The Parting Glass Book Review

Within an upper-class or aristocratic household, the relationship between a member of the family and their valet or lady’s maid is a unique one. Though they are employer and employee, there is an emotional and physical bond that has the potential to go beyond the traditional bounds of the relationship.

The Parting Glass, by Gina Marie Guadagnino, was published in 2019. In the 1830s, in New York City, Mary Ballard’s job is that of lady’s maid to Charlotte Walden, one of the most sought-after young women in society. But Mary is not who she says she is. Her real name is Maire O’Farren.
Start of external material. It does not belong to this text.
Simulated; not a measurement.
{"step": "Si–Si + H₂O → Si–OH + H–Si", "site": "a vacancy of O", "place": "5.2 Å into the amorphous SiO₂ from interface 1, the Si face, (0001), of 4H-SiC under SiO₂", "stack": "SiO₂ on the polar faces of 4H-SiC", "series": ["the reactions of one O vacancy (at O221, a vacancy of O) in a stack of SiO₂ on the polar faces of 4H-SiC, by the reagent", "the step Si–Si + H₂O → Si–OH + H–Si, at the O vacancy of amorphous SiO₂ in a stack of SiO₂ on the polar faces of 4H-SiC, by its depth at interface 1, the Si face, (0001), of 4H-SiC under SiO₂"], "model": "The clean cell has 282 atoms and is 11.1 × 11.1 Å in the plane. It repeats 15 Å of 4H-SiC and 11 Å of amorphous SiO₂, with no vacuum. In the plane the 4H-SiC has r²SCAN's lattice constant (a = 3.078 Å). The film is one small, fully bonded network of about 2.2 g/cm³, which stands in for the glass. Interface 1 has 11 Si–O bonds to the film, with one C adatom on three Si. Interface 2 has eight C–Si and three C–O bonds to the film. The cell is one of 48 networks that were annealed by switching bonds under a model of springs, with eight H atoms on chosen sorts of site. The learned potential PET-MAD relaxed the lowest, and r²SCAN chose among eight for a low energy, a clean gap, a small field in the channel and a usual density. The cell was aged until 47 anneals and pushes with PET-MAD proposed nothing that r²SCAN put 0.01 eV lower. r²SCAN then relaxed its atoms and its period. A real interface has many local structures, and this is only one.", "method": "Plane-wave PAW DFT in our DFT code, with waves that fade out about a cutoff of 510 eV and end at 561, the one k-point (¼, ¼, ¼) and 0.01 eV of Gaussian smearing. A model of springs sketched routes for this step, with its possible partners and the sides from which they meet. A learned potential followed those, and proposed 4 routes. The meta-GGA r²SCAN took a single point at each one's top, and relaxed the ends of each, with all atoms free in a fixed lattice. It ran a climbing-image nudged elastic band of five inner images on 2 of them, and the one with about the lowest top is given, with a preference for the named bonds and for low ends. The screened hybrid HSE06 then relaxed that route's ends and band again. The values in the double range-separated hybrid HISS are single points on HSE06's structures. The values in r²SCAN+rVV10 and the GGA RPBE are single points on r²SCAN's structures. The periodic images of each stage's fitted dipole are removed by this study's own model of layered dielectrics. Every functional's start, top and end were solved with a search for lower electronic states. This is one step at one site of one model, and another mechanism can be lower. The energies have no vibrations, tunnelling or temperature.", "known_errors": "Against 10 measured activation energies of H₂'s reaction with dangling bonds and of the H's loss, with zero-point terms, HSE06 was 0.35 eV off on average (16% of their size). That missed our marks, but beat predicting no change between like cases. The others' mean misses were: HISS 0.36 eV (17%), r²SCAN 0.39 eV (18%). At the Si and Ge of a channel, its barriers counted from H₂ in the gas were on average 0.33 eV too low (21%), and its energies to free an H atom 0.48 eV too high (18%). Those are all in Si, SiGe, SiC or SiO₂, and no other material's, passivant's or step's energy was checked. In 48 cases drawn at random, a wider search from another seed found a top over 0.1 eV lower in r²SCAN for 3, by up to 0.18 eV (10% of its barrier). In 46 cases, VASP's r²SCAN barrier on the same structures differed by 0.02 eV on average (1.5%). A site alone was relaxed once from the clean stack's structure, with no search for lower forms. A separate search found a neutral form over 0.1 eV lower in HSE06 for 36 of 135 vacancies and 2 of 177 dangling bonds, by 0.55 eV on average (43% of the top's height over the separated parts) and up to 1.8.", "conventions": "The reaction energy is the end's less the start's. Each is this route's own local minimum, with the reactants or the products side by side, and their lowest form can lie well under it. Atoms keep their numbers in the clean stack, but for added ones and the site's own H, which follow those, and z runs across the layers. Each near atom is given in one periodic image, so a bond may cross the cell's edge. An IAO charge is an atom's charge in our DFT code's intrinsic atomic orbitals.", "bonds_in_HSE06": {"broken": ["Si202–Si217", "O283–H285"], "formed": ["Si202–H285", "Si217–O283"]}, "barrier_eV": {"HSE06": 1.23, "HISS": 1.26, "r²SCAN": 1.25, "r²SCAN+rVV10": 1.24, "RPBE": 1.45}, "reverse_barrier_eV": {"HSE06": 3.18, "HISS": 3.53, "r²SCAN": 3.22, "r²SCAN+rVV10": 3.18, "RPBE": 2.79}, "reaction_energy_eV": {"HSE06": -1.95, "HISS": -2.28, "r²SCAN": -1.97, "r²SCAN+rVV10": -1.94, "RPBE": -1.34}, "eV over the neutral site alone and H₂O in the gas": {"start": {"HSE06": 0.09, "HISS": 0.02, "r²SCAN": -0.13, "r²SCAN+rVV10": -0.34, "RPBE": 0.51}, "top": {"HSE06": 1.32, "HISS": 1.28, "r²SCAN": 1.12, "r²SCAN+rVV10": 0.9, "RPBE": 1.96}, "end": {"HSE06": -1.86, "HISS": -2.26, "r²SCAN": -2.1, "r²SCAN+rVV10": -2.29, "RPBE": -0.83}}, "agreement_of_the_functionals": {"spread_of_the_barrier": "0.22 eV, or 18% of HSE06's barrier", "all_give_the_reaction_energy_one_sign": true}, "paths": {"HSE06": {"distance_along_it_angstrom": [0.0, 1.22, 2.18, 3.31, 4.68, 6.18, 7.49], "uncorrected_energy_eV": [0.0, 0.06, 0.23, 0.44, 1.23, -1.58, -1.95], "lengths_angstrom": {"Si202–Si217": [2.58, 2.58, 2.58, 2.64, 3.3, 3.64, 3.66], "Si202–H285": [3.18, 3.35, 2.91, 2.42, 1.95, 1.44, 1.46], "Si217–O283": [2.93, 2.9, 2.49, 1.91, 1.75, 1.63, 1.62], "O283–H285": [0.96, 0.96, 0.96, 0.97, 1.02, 2.08, 2.33]}}, "r²SCAN": {"distance_along_it_angstrom": [0.0, 1.0, 2.29, 3.09, 4.23, 5.52, 7.03], "uncorrected_energy_eV": [0.0, 0.05, 0.37, 0.52, 1.26, -1.31, -1.97], "lengths_angstrom": {"Si202–Si217": [2.58, 2.58, 2.58, 2.68, 3.25, 3.61, 3.63], "Si202–H285": [3.21, 3.23, 2.67, 2.39, 1.94, 1.43, 1.46], "Si217–O283": [2.95, 2.83, 2.19, 1.9, 1.77, 1.64, 1.63], "O283–H285": [0.97, 0.96, 0.96, 0.98, 1.04, 1.94, 2.33]}}}, "hydrogen's_vibrations_in_r²SCAN": {"moving_atoms_with_all_others_held": ["H285"], "harmonic_modes_per_cm": {"start": [407, 1200, 3597], "top": [121, 751, 2464], "end": [744, 1036, 2296]}, "note": "The top's unstable mode needs atoms that are held here, so it isn't among these, and the top's zero-point term keeps a mode too many.", "zero_point_energy_to_add_eV": {"barrier": {"H": -0.116, "D": -0.082}, "reverse_barrier": {"H": -0.046, "D": -0.032}, "reaction_energy": {"H": -0.07, "D": -0.05}}}, "rates": {"about": "Estimates as (kT/h) exp(−barrier/kT), with any zero-point term above, and with no entropy or tunnelling. They are for atoms that already lie as at that end, so the supply of a reactant isn't in them. A barrier under 0.15 eV has none, nor has a path with no top between its ends, or an end that is held or that lies over a dip. The isotope ratio is from the harmonic partition functions of the modes above. An error of 0.1 eV is a factor of 18 at 125 °C, and of 6 at 400 °C.", "forward at 125 °C": {"log10_per_second": {"HSE06": -1.2, "HISS": -1.6, "r²SCAN": -1.4, "r²SCAN+rVV10": -1.3, "RPBE": -4.0}, "spread_in_decades": 2.8, "rate_over_that_with_D_for_every_moving_H": 2.3}, "forward at 400 °C": {"log10_per_second": {"HSE06": 4.8, "HISS": 4.6, "r²SCAN": 4.7, "r²SCAN+rVV10": 4.7, "RPBE": 3.2}, "spread_in_decades": 1.6, "rate_over_that_with_D_for_every_moving_H": 1.5}, "reverse at 125 °C": {"log10_per_second": {"HSE06": -26.8, "HISS": -31.2, "r²SCAN": -27.3, "r²SCAN+rVV10": -26.8, "RPBE": -21.8}, "spread_in_decades": 9.4, "rate_over_that_with_D_for_every_moving_H": 1.2}, "reverse at 400 °C": {"log10_per_second": {"HSE06": -10.3, "HISS": -12.9, "r²SCAN": -10.6, "r²SCAN+rVV10": -10.3, "RPBE": -7.4}, "spread_in_decades": 5.5, "rate_over_that_with_D_for_every_moving_H": 1.0}}, "electrons_in_HSE06": {"gap of 4H-SiC, eV": 3.13, "start": {"iao_charges": {"O283": -0.78, "H284": 0.39, "H285": 0.38, "Si217": 1.39, "Si202": 1.43}, "localised orbitals over the valence edge of 4H-SiC": [{"eV": -1.36, "spin": "both", "filling": 1.0, "largest_shares": {"Si217": 0.17, "Si202": 0.17, "O283": 0.16, "O267": 0.05}}]}, "top": {"iao_charges": {"O283": -0.66, "H284": 0.44, "H285": 0.33, "Si217": 1.75, "Si202": 1.05}, "localised orbitals over the valence edge of 4H-SiC": [{"eV": 0.83, "spin": "both", "filling": 1.0, "largest_shares": {"Si202": 0.39, "H285": 0.17, "O268": 0.09, "O243": 0.06}}]}, "end": {"iao_charges": {"O283": -0.85, "H284": 0.42, "H285": -0.19, "Si217": 1.83, "Si202": 1.6}}}, "ends_in_HSE06": {"start": [{"atom": "O283", "bonds_angstrom": {"H284": 0.958, "H285": 0.963}, "bond_angles_degrees": [105.7]}, {"atom": "H284", "bonds_angstrom": {"O283": 0.958}}, {"atom": "H285", "bonds_angstrom": {"O283": 0.963}}, {"atom": "Si217", "bonds_angstrom": {"O236": 1.658, "O239": 1.664, "O267": 1.678, "Si202": 2.583}, "bond_angles_degrees": [96.2, 96.5, 104.4, 115.0, 117.0, 128.6]}, {"atom": "Si202", "bonds_angstrom": {"O268": 1.624, "O243": 1.65, "O265": 1.656, "Si217": 2.583}, "bond_angles_degrees": [101.6, 103.1, 103.8, 107.3, 118.3, 121.2]}], "end": [{"atom": "O283", "bonds_angstrom": {"H284": 0.959, "Si217": 1.623}, "bond_angles_degrees": [114.5]}, {"atom": "H284", "bonds_angstrom": {"O283": 0.959}}, {"atom": "H285", "bonds_angstrom": {"Si202": 1.458}}, {"atom": "Si217", "bonds_angstrom": {"O236": 1.595, "O283": 1.623, "O239": 1.636, "O267": 1.643}, "bond_angles_degrees": [104.2, 105.3, 109.7, 109.7, 113.0, 114.4]}, {"atom": "Si202", "bonds_angstrom": {"H285": 1.458, "O268": 1.61, "O243": 1.629, "O265": 1.633}, "bond_angles_degrees": [101.8, 103.9, 106.2, 110.3, 114.6, 120.5]}]}, "near_atoms_in_HSE06_angstrom": {"start": {"H285": [0.78, -1.97, 0.66], "O283": [0.49, -1.49, -0.12], "H284": [1.07, -1.75, -0.83], "Si202": [-0.62, 0.83, 1.23], "O268": [-1.8, -0.2, 0.78], "Si217": [1.4, 1.29, -0.31], "Si207": [-2.6, -0.9, -0.42], "O229": [-2.28, 0.0, -1.71], "O243": [0.04, 0.08, 2.54], "O239": [2.47, 1.67, 0.9], "O267": [1.14, 2.46, -1.49], "O247": [-2.18, -2.45, -0.61], "O236": [2.23, 0.23, -1.28], "O231": [1.2, -2.29, 2.4], "O265": [-1.5, 2.12, 1.79], "Si208": [0.36, -1.27, 3.35], "O264": [2.52, -2.15, -2.23], "O225": [0.74, 1.24, -3.84], "O190": [-1.44, 3.74, -1.46], "Si220": [3.19, -0.65, -2.23], "Si219": [1.14, 2.64, -3.1], "O270": [-1.27, -4.06, 1.32], "O281": [1.59, -4.3, -1.04], "Si197": [4.05, 1.81, 1.32], "H183": [1.37, -1.8, -4.03], "Si192": [-2.66, 3.26, 1.86], "O254": [4.83, 0.62, 0.59], "Si212": [1.77, -3.76, 2.83], "Si211": [2.49, -3.78, -2.28], "O259": [2.52, -4.33, 1.5], "O269": [0.13, 5.2, 0.79], "O223": [-1.91, 4.61, 2.37], "O282": [-2.25, 1.46, 4.98]}, "top, those over 0.1 Å from the start": {"H285": [0.0, 0.0, 0.0], "O283": [0.69, -0.16, -0.74], "H284": [1.03, -1.05, -0.96], "Si202": [-0.82, 0.93, 1.51], "O268": [-1.81, -0.32, 0.93], "Si217": [1.73, 1.24, -0.57], "O243": [-0.19, 0.14, 2.85], "O239": [2.48, 1.57, 0.84], "O247": [-2.07, -2.42, -0.61], "O236": [2.85, 0.52, -1.49], "O231": [1.14, -2.19, 2.41], "O265": [-1.9, 2.04, 2.1], "Si208": [0.27, -1.26, 3.43], "O264": [2.59, -2.04, -2.19], "Si220": [3.5, -0.67, -2.35], "O281": [1.6, -4.2, -1.04], "Si192": [-2.8, 3.36, 1.95], "Si212": [1.74, -3.64, 2.81], "O259": [2.51, -4.22, 1.49]}, "end, those over 0.1 Å from the start": {"H285": [-0.16, 1.91, 1.01], "O283": [0.63, 0.12, -0.26], "H284": [0.82, -0.77, -0.56], "Si202": [-1.04, 0.98, 1.7], "O268": [-1.83, -0.17, 0.89], "Si217": [1.79, 1.2, -0.6], "O243": [-0.21, 0.15, 2.83], "O239": [2.53, 1.67, 0.78], "O267": [1.26, 2.44, -1.54], "O247": [-2.01, -2.38, -0.55], "O236": [2.83, 0.42, -1.53], "O231": [1.12, -2.19, 2.41], "O265": [-2.19, 1.98, 2.29], "Si208": [0.26, -1.26, 3.43], "O264": [2.66, -2.12, -2.25], "Si220": [3.52, -0.74, -2.38], "Si192": [-2.89, 3.41, 2.01], "Si212": [1.74, -3.64, 2.81], "O259": [2.52, -4.21, 1.5]}}, "other_routes_in_r²SCAN": ["Its top lies 0.09 eV under the given one's, and in it Si217–O283 doesn't change as named."], "run_times": ["r²SCAN relaxation in our DFT code (282 atoms): 48 s on 16 vCPUs (AMD EPYC).", "r²SCAN single point with a search for lower states in our DFT code, 5 runs (281 to 284 atoms): 100 to 240 s each on 16 vCPUs (AMD EPYC, Intel Xeon, Intel Xeon 6975P-C).", "sketches of the reaction's routes from a model of springs: 5 s on 2 vCPUs (AMD EPYC).", "searches for saddles and their ends with a learned potential, and not DFT (284 atoms): 89 s on one shared H100.", "r²SCAN single point in our DFT code, 4 runs (284 atoms): 32 to 41 s each on 16 vCPUs (AMD EPYC, Intel Xeon).", "r²SCAN relaxation of a reaction's end in our DFT code, 9 runs (281 to 284 atoms): 115 to 256 s each on 16 vCPUs (AMD EPYC, AMD EPYC 9755, Intel Xeon).", "r²SCAN elastic band in our DFT code, 2 runs (284 atoms): 1,329 to 1,833 s each on 16 vCPUs (AMD EPYC 9755, Intel Xeon).", "HSE06 relaxation in our DFT code (282 atoms): 221 s on 16 vCPUs (AMD EPYC).", "HSE06 single point with a search for lower states in our DFT code (282 atoms): 29 s on one H200.", "HSE06 relaxation of a reaction's end in our DFT code, 2 runs (284 atoms): 201 to 283 s each on 16 vCPUs (AMD EPYC, Intel Xeon 6975P-C).", "HSE06 elastic band in our DFT code (284 atoms): 4,592 s on 32 vCPUs (Intel Xeon).", "HSE06 single point with a search for lower states in our DFT code, 3 runs (284 atoms): 474 to 911 s each on 32 vCPUs (AMD EPYC, Intel Xeon).", "HSE06 relaxation of a reaction's end in our DFT code (281 atoms): 15 s on one H100.", "HSE06 single point with a search for lower states in our DFT code (281 atoms): 30 s on one H100.", "HISS single point with a search for lower states in our DFT code, 3 runs (284 atoms): 760 to 1,655 s each on 32 vCPUs (AMD EPYC, Intel Xeon).", "HISS single point with a search for lower states in our DFT code (282 atoms): 53 s on one H200.", "HISS single point with a search for lower states in our DFT code (281 atoms): 45 s on one H100.", "RPBE single point with a search for lower states in our DFT code, 5 runs (281 to 284 atoms): 90 to 241 s each on 16 vCPUs (AMD EPYC, Intel Xeon).", "r²SCAN+rVV10 single point with a search for lower states in our DFT code, 5 runs (281 to 284 atoms): 80 to 207 s each on 16 vCPUs (AMD EPYC, Intel Xeon).", "r²SCAN displacements of hydrogen in our DFT code, 3 runs (284 atoms): 183 to 342 s each on 16 vCPUs (AMD EPYC 9755, Intel Xeon)."]}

Maire is an Irish immigrant who was forced to leave her homeland after being caught in a compromising position. On her nights off, she frequents the unseemly parts of the city, where she gets involved with a prostitute and drinks with friends who are part of an underground society.

Maire/Mary is caught in a bind. She is in love with her mistress, who is having an affair with Maire/Mary’s brother. When the shit hits the fan, she has a choice to make, which has the potential to result in heartbreak.

Starts at 13:22

I have mixed feelings about this book. I love the concept of the narrative, blending a traditional historical novel with an LGBTQ protagonist and the reality of what it was to be an Irish immigrant during that time period. Though the middle of the story lags at moments, the ending is fantastic, and the details are nothing short of perfection.

Do I recommend it? I am leaning toward yes.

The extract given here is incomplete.